If you have an older network that's slower, requires batch processing, has unreliable messaging, and you have a new network that is suddenly solving all of these problems, which would make more sense for fintech infrastructure?

This also explains geographic patterns. Yam Ki noted that stablecoins originally served crypto trading because US markets already had developed payment systems. The incremental improvement wasn't compelling for other uses. Kevin reinforced:

“In Hong Kong, Singapore, and emerging markets, payments is what makes sense. People aren't just going after crypto trading. Non-crypto trading volumes are coming from markets outside the US.”

Stablecoin adoption follows pain points, not technology advocacy. Markets with fragmented infrastructure and limited banking access see immediate value.

Building for a closed-loop future

Kevin articulated a vision where the entire financial stack operates natively on blockchain rails rather than constantly bridging systems.

Public blockchains can now all implement AML and KYC natively, so the real challenge is trust and regulatory enforcement and how they are applied to digital assets. As Kevin explained:

“A lot of regulation is applicable to the traditional financial system—enforcement happens when funds enter the traditional system. We need to build that capability natively.”
Photo by Brandon Ho

This connects to Circle's Arc blockchain, designed with distributed governance and built-in privacy for institutional comfort. Yam Ki described allowing openness while maintaining the trust and confidence that’s needed for regulators as well as financial institutions to build on this network. 

Kevin reiterated this thought by sharing his vision for the future:

“If everybody upgrades their technology, we can operate on the same system and have agentic commerce, programmable money. We can talk about these in real terms throughout the value chain.”

Programmable money enables new business models—micro-payments not viable with fixed costs, conditional payments with complex logic, streaming rather than batched settlements. Trade finance becomes computationally feasible.

The global services exporter model

During the conversation, Kevin coined a term that captured Reap's positioning: “financial services exporter.” Build capabilities in Hong Kong—leveraging its unique dollar clearing and established infrastructure—then export globally via stablecoin rails.

Reap now operates across 18 countries and has witnessed the fastest growth in Mexico and Brazil. Explaining how this works, Kevin said,

“Every entry to a new market has a very high marginal cost. But building on inherently global technology like stablecoins, you take advantage of the reduced marginal cost.”

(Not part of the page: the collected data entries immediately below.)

Relaxed crystal structures

Y6AgS4 (C2/m), relaxed in r2SCAN:
{"group": "C2/m", "cell": {"a": 6.715, "b": 12.122, "c": 6.693, "beta": 108.82}, "sites": [["Y", "4i", 0.2697, 0, 0.2323], ["Y", "8j", 0.247, 0.3207, 0.2457], ["Ag", "2c", 0, 0, 0.5], ["S", "4g", 0, 0.1606, 0], ["S", "4h", 0, 0.6637, 0.5]]}

AlGeTe (R-3m), relaxed in r2SCANh:
{"group": "R-3m", "cell": {"a": 4.064, "c": 36.402}, "sites": [["Al", "6c", 0, 0, 0.2453], ["Ge", "6c", 0, 0, 0.1779], ["Te", "6c", 0, 0, 0.3869]]}

BaLu2Se4 (Pnma), relaxed in r2SCAN:
{"group": "Pnma", "cell": {"a": 12.689, "b": 4.121, "c": 14.925}, "sites": [["Ba", "4c", 0.2396, 0.25, 0.1658], ["Lu", "4c", 0.0614, 0.25, 0.3911], ["Lu", "4c", 0.08, 0.25, 0.901], ["Se", "4c", 0.0853, 0.25, 0.5755], ["Se", "4c", 0.295, 0.25, 0.8426], ["Se", "4c", 0.377, 0.25, 0.5252], ["Se", "4c", 0.4741, 0.25, 0.2836]]}

TlPrS2 (R-3m), relaxed in r2SCAN:
{"group": "R-3m", "cell": {"a": 4.209, "c": 22.428}, "sites": [["Tl", "3a", 0, 0, 0], ["Pr", "3b", 0, 0, 0.5], ["S", "6c", 0, 0, 0.2357]]}

AgSc6S4 (Cmcm), relaxed in r2SCAN:
{"group": "Cmcm", "cell": {"a": 3.666, "b": 12.104, "c": 18.888}, "sites": [["Ag", "4c", 0, 0.1641, 0.25], ["Sc", "4a", 0, 0, 0], ["Sc", "4c", 0, 0.8428, 0.25], ["Sc", "8f", 0, 0.274, 0.0864], ["Sc", "8f", 0, 0.454, 0.6621], ["S", "8f", 0, 0.0891, 0.6228], ["S", "8f", 0, 0.3608, 0.5401]]}

SrLu2Se4 (Pnma), relaxed in r2SCAN:
{"group": "Pnma", "cell": {"a": 12.487, "b": 4.066, "c": 14.714}, "sites": [["Sr", "4c", 0.2393, 0.25, 0.1665], ["Lu", "4c", 0.0594, 0.25, 0.389], ["Lu", "4c", 0.0835, 0.25, 0.9026], ["Se", "4c", 0.0908, 0.25, 0.5757], ["Se", "4c", 0.2962, 0.25, 0.8333], ["Se", "4c", 0.3734, 0.25, 0.5303], ["Se", "4c", 0.4709, 0.25, 0.2845]]}
Relaxed structures: Mg2Ni

A uniaxial stress strained Mg2Ni along [0001]. Positive strain is tensile. The atoms and the rest of the lattice relaxed, so that the only stress is the imposed one.

Mg2Ni (P6222), relaxed in LDA (VASP):
{"group": "P6_222", "cell": {"a": 5.077, "c": 12.904}, "sites": [["Mg", "6f", 0, 0.5, 0.5506], ["Mg", "6i", 0.1641, 0.3282, 0], ["Ni", "3b", 0, 0, "1/6"], ["Ni", "3d", 0, 0.5, "1/6"]]}

Mg2Ni (P6222), -1% uniaxial strain along [0001], relaxed in LDA (VASP):
{"group": "P6_222", "cell": {"a": 5.089, "c": 12.775}, "sites": [["Mg", "6f", 0, 0.5, 0.5503], ["Mg", "6i", 0.1643, 0.3286, 0], ["Ni", "3b", 0, 0, "1/6"], ["Ni", "3d", 0, 0.5, "1/6"]]}

Mg2Ni (P6222), -2% uniaxial strain along [0001], relaxed in LDA (VASP):
{"group": "P6_222", "cell": {"a": 5.101, "c": 12.646}, "sites": [["Mg", "6f", 0, 0.5, 0.55], ["Mg", "6i", 0.1645, 0.3289, 0], ["Ni", "3b", 0, 0, "1/6"], ["Ni", "3d", 0, 0.5, "1/6"]]}

Mg2Ni (P6222), -3% uniaxial strain along [0001], relaxed in LDA (VASP):
{"group": "P6_222", "cell": {"a": 5.114, "c": 12.517}, "sites": [["Mg", "6f", 0, 0.5, 0.5498], ["Mg", "6i", 0.1647, 0.3293, 0], ["Ni", "3b", 0, 0, "1/6"], ["Ni", "3d", 0, 0.5, "1/6"]]}

Mg2Ni (P6222), -3% uniaxial strain along [0001], other dimensions held, relaxed in LDA (VASP):
{"group": "P6_222", "cell": {"a": 5.077, "c": 12.517}, "sites": [["Mg", "6f", 0, 0.5, 0.5503], ["Mg", "6i", 0.1649, 0.3297, 0], ["Ni", "3b", 0, 0, "1/6"], ["Ni", "3d", 0, 0.5, "1/6"]]}

Relaxed structures: BiSbSeTe2

One point defect at a time was put into BiSbSeTe2: Bi-on-Sb antisite; Te vacancy (next to 3 Bi); Te interstitial. The perfect cell has 35 atoms. Its lattice was held, and the atoms relaxed.

A neutral Bi-on-Sb antisite in BiSbSeTe2 (R3m), 35-atom cell, relaxed in PBE+D3(BJ) (VASP):
{"group": "R3", "cell": {"a": 11.228, "c": 29.509}, "sites": [["Bi", "3a", 0, 0, 0.1765], ["Bi", "3a", 0, 0, 0.9656], ["Bi", "9b", 0.0494, 0.811, 0.6324], ["Bi", "9b", 0.1431, 0.4285, 0.9656], ["Sb", "9b", 0.0476, 0.8103, 0.8435], ["Sb", "9b", 0.1422, 0.4298, 0.1768], ["Se", "3a", 0, 0, 0.5696], ["Se", "9b", 0.0482, 0.8081, 0.2367], ["Se", "9b", 0.1428, 0.4293, 0.5695], ["Te", "3a", 0, 0, 0.3602], ["Te", "3a", 0, 0, 0.7852], ["Te", "9b", 0.0462, 0.8087, 0.4519], ["Te", "9b", 0.0473, 0.8097, 0.027], ["Te", "9b", 0.1374, 0.4218, 0.7842], ["Te", "9b", 0.1444, 0.4281, 0.3601]]}

A neutral Te vacancy (next to 3 Bi) in BiSbSeTe2 (R3m), 35-atom cell, relaxed in PBE+D3(BJ) (VASP):
{"group": "R3", "cell": {"a": 11.228, "c": 29.509}, "sites": [["Bi", "3a", 0, 0, 0.3948], ["Bi", "9b", 0.0519, 0.8123, 0.0614], ["Bi", "9b", 0.1613, 0.4515, 0.394], ["Sb", "3a", 0, 0, 0.6039], ["Sb", "9b", 0.0442, 0.8087, 0.2726], ["Sb", "9b", 0.1425, 0.4293, 0.6054], ["Se", "3a", 0, 0, 0.9979], ["Se", "9b", 0.0473, 0.8066, 0.6642], ["Se", "9b", 0.1345, 0.43, 0.9996], ["Te", "3a", 0, 0, 0.2139], ["Te", "9b", 0.0476, 0.8129, 0.8803], ["Te", "9b", 0.0537, 0.8088, 0.4546], ["Te", "9b", 0.1414, 0.4214, 0.7878], ["Te", "9b", 0.1435, 0.4269, 0.2138]]}

A neutral Te interstitial in BiSbSeTe2 (R3m), 35-atom cell, relaxed in PBE+D3(BJ) (VASP):
36
Lattice="-2.122 -11.0261 0 -8.4879 7.3508 0 -2.122 6.1256 -9.8362" pbc="T T T"
Se -6.251 6.094 -9.783
Bi -4.3 -2.51 -8.261
Bi -10.609 1.034 -8.231
Bi -6.391 1.341 -8.133
Bi -10.554 8.538 -8.108
Bi -8.436 4.912 -8.048
Bi -4.197 4.858 -7.959
Bi -6.29 8.545 -7.903
Te -10.694 3.478 -6.605
Te -4.313 -0.035 -6.516
Te -8.471 0.065 -6.285
Te -2.031 3.604 -6.251
Te -6.206 -3.707 -6.186
Te -6.356 3.676 -6.171
Te -8.483 7.334 -6.207
Te -9.745 4.808 -3.974
Te -2.977 -0.436 -3.604
Te -4.144 -4.861 -3.507
Te -6.441 -1.312 -3.514
Te -10.622 -1.194 -3.514
Te -4.203 2.588 -3.488
Te -6.274 6.11 -3.518
Te -8.257 2.192 -3.418
Sb -2.047 -6.096 -1.758
Sb -6.266 -6.012 -1.847
Sb -8.526 -2.475 -1.829
Sb -4.309 -2.408 -1.764
Sb -6.163 1.098 -1.708
Sb -8.174 4.718 -1.654
Sb -2.079 1.474 -1.645
Se -8.568 7.201 -0.169
Se -6.392 -3.588 -0.116
Se -2.055 -3.637 -0.085
Se -8.403 -0.031 -0.071
Se -4.266 -7.193 -0.011
Se -6.102 3.423 -0.03

Relaxed structures: Fm-3m Pt(111) on Pnma SnSe(100)

6 cells of Pt(111) on 2 of SnSe(100), with [1-21] along [001]; the film is strained by −1.5% and −4.4% in the plane and +4.0% along its normal. The learned potential PET-MAD placed the film on the substrate, for up to three pairs of terminations. DFT then relaxed up to 6 Å on each side of the interface, with the rest of the substrate held and the rest of the film rigid, and the same atoms of each slab alone.

The strained slab of Fm-3m Pt(111) alone (Pt36), relaxed in r2SCAN+rVV10:
36
Lattice="0 4.6081 0 -8.2244 0 0 0 0 25.6" pbc="T T F"
Pt -7.218 1.592 6.895
Pt -4.477 1.592 6.895
Pt -1.735 1.592 6.895
Pt -5.847 3.896 6.895
Pt -3.106 3.896 6.895
Pt -0.364 3.896 6.895
Pt -6.807 0.301 9.286
Pt -4.065 0.301 9.286
Pt -1.324 0.301 9.286
Pt -8.177 2.605 9.286
Pt -5.436 2.605 9.286
Pt -2.695 2.605 9.286
Pt -7.606 1.411 11.644
Pt -4.864 1.411 11.644
Pt -2.123 1.411 11.644
Pt -6.235 3.715 11.644
Pt -3.493 3.715 11.644
Pt -0.752 3.715 11.644
Pt -7.142 0.161 14.016
Pt -4.401 0.161 14.016
Pt -1.659 0.161 14.016
Pt -5.771 2.465 14.016
Pt -3.03 2.465 14.016
Pt -0.289 2.465 14.016
Pt -5.772 0.94 16.364
Pt -3.031 0.94 16.364
Pt -0.289 0.94 16.364
Pt -7.143 3.244 16.364
Pt -4.402 3.244 16.364
Pt -1.66 3.244 16.364
Pt -7.146 1.714 18.756
Pt -4.404 1.714 18.756
Pt -1.663 1.714 18.756
Pt -5.775 4.018 18.756
Pt -3.034 4.018 18.756
Pt -0.292 4.018 18.756

Relaxed structures: PtCuAl3

Films of PtCuAl3 with (11-20) faces were cut to different thicknesses. Each has the bulk's composition, and bare surfaces. The in-plane lattice was held at the bulk's, and all atoms relaxed.

The (11-20) surface of PtCuAl3 (P3m1), 4.2 Å film, relaxed in PBE (VASP):
10
Lattice="5.0749 0 0 0 7.3413 0 0 0 15.1219" pbc="T T F"
Cu 0.788 1.214 6.472
Al 5.039 3.676 6.45
Pt 4.319 6.146 6.544
Al 3.288 1.161 6.621
Al 1.791 6.156 6.57
Al 3.288 4.832 8.501
Al 1.791 2.485 8.552
Pt 4.319 2.475 8.578
Cu 0.788 4.885 8.65
Al 5.039 0.006 8.672

The (11-20) surface of PtCuAl3 (P3m1), 6.4 Å film, relaxed in PBE (VASP):
15
Lattice="5.0749 0 0 0 7.3413 0 0 0 17.2438" pbc="T T F"
Al 4.928 3.668 6.41
Cu 0.789 1.249 6.524
Al 1.813 6.165 6.518
Al 3.293 1.148 6.558
Pt 4.345 6.117 6.617
Al 0.024 0.032 8.622
Al 1.814 2.429 8.622
Pt 4.318 2.507 8.622
Cu 0.821 4.819 8.622
Al 3.284 4.908 8.622
Pt 4.345 6.117 10.627
Al 3.293 1.148 10.686
Cu 0.789 1.249 10.72
Al 1.813 6.165 10.726
Al 4.928 3.668 10.834

The (11-20) surface of PtCuAl3 (P3m1), 8.5 Å film, relaxed in PBE (VASP):
20
Lattice="5.0749 0 0 0 7.3413 0 0 0 19.3657" pbc="T T F"
Al 4.908 3.649 6.415
Al 3.311 1.169 6.503
Cu 0.785 1.251 6.503
Al 1.806 6.161 6.511
Pt 4.339 6.116 6.575
Al 1.829 2.439 8.545
Al 5.026 0.024 8.587
Al 3.284 4.898 8.586
Pt 4.338 2.475 8.71
Cu 0.824 4.855 8.653
Cu 0.824 1.184 10.713
Pt 4.338 6.145 10.655
Al 3.284 1.227 10.78
Al 5.026 3.695 10.778
Al 1.829 6.109 10.82
Pt 4.339 2.445 12.79
Al 1.806 2.49 12.855
Al 3.311 4.84 12.863
Cu 0.785 4.922 12.863
Al 4.908 7.32 12.951

Relaxed point defects in Cs2CdCl4 (I4/mmm)

Each is one defect in a periodic cell, named by the atoms that it adds and removes. Nearby atoms may have rearranged, and its site needn't be the most stable one. Unless it was free, the lattice is the bulk crystal's, which may come from another functional.

S in place of one Cl atom (Cd8Cl31Cs16S, charge +2, atomic moments summing to 0.7 μB), loosely relaxed in r2SCAN+rVV10:
56
Lattice="-10.4655 0 0 0 -10.4655 0 -5.2328 -5.2328 16.8458" pbc="T T T"
Cl -7.862 -5.338 0.018
Cl -2.623 -5.295 0.015
Cl -7.929 -10.457 0.136
Cl -2.474 -10.383 0.116
Cd -10.478 -5.262 0.138
Cl -10.471 -2.622 0.078
S -10.621 -8.2 0.521
Cl -10.476 -8.99 2.37
Cs -7.754 -2.697 2.428
Cs -2.703 -2.69 2.434
Cl -5.202 -10.497 2.558
Cs -7.377 -7.678 2.562
Cs -3.083 -7.632 2.579
Cl -10.456 -5.268 2.636
Cl -5.241 -5.074 2.588
Cl -7.885 -7.901 5.822
Cl -2.585 -7.901 5.828
Cl -7.882 -2.585 5.792
Cl -2.583 -2.588 5.797
Cs -5.23 -10.484 6.048
Cs -10.469 -10.465 6.119
Cs -10.466 -5.256 6.061
Cs -5.234 -5.213 6.064
Cl -5.234 -13.06 8.376
Cl -7.839 -10.474 8.438
Cl -2.626 -10.475 8.439
Cd -13.085 -7.858 8.436
Cl -10.465 -7.856 8.438
Cd -7.847 -7.86 8.435
Cl -5.235 -7.884 8.379
Cl -13.064 -5.241 8.369
Cl -7.872 -5.243 8.364
Cl -10.466 -2.626 8.421
Cd -7.854 -2.624 8.398
Cd -2.613 -2.624 8.405
Cs -5.234 -5.236 10.608
Cs -10.467 -10.473 10.789
Cs -10.466 -5.247 10.794
Cs -5.232 -10.498 10.857
Cl -13.086 -13.099 10.999
Cl -7.844 -13.101 10.991
Cl -13.1 -7.847 11.029
Cl -7.83 -7.849 11.029
Cl -5.236 -5.25 13.913
Cl -10.474 -10.482 14.227
Cs -12.928 -13.185 14.34
Cs -8.027 -13.15 14.319
Cl -10.446 -5.309 14.294
Cs -13.01 -7.932 14.397
Cs -7.901 -7.926 14.391
Cl -5.237 -11.095 14.54
Cd -5.175 -5.409 16.322
Cl -10.46 -13.106 16.788
Cd -10.471 -10.469 16.797
Cl -10.445 -7.852 16.828
Cd -10.458 -5.252 16.844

The parallel to internet disruption is deliberate. E-commerce made it trivial to create globally-reaching stores. But until recently, moving money hadn't moved at internet scale. As Yam Ki rightly put it: “We're just at the tip of that iceberg.”

And therein lies the opportunity. If Kevin’s advice is anything to go by,

“Technology is changing quickly, but we're building on giants' shoulders. Take advantage of shifting dynamics, but don't stop there. What if there is a Web4? Always look forward."

The infrastructure is ready and use cases have been proven. We just have yet to see if all ecosystem players can work together to create truly interoperable, future-ready system, or if we will be riddled by regulation burdens and walled gardens.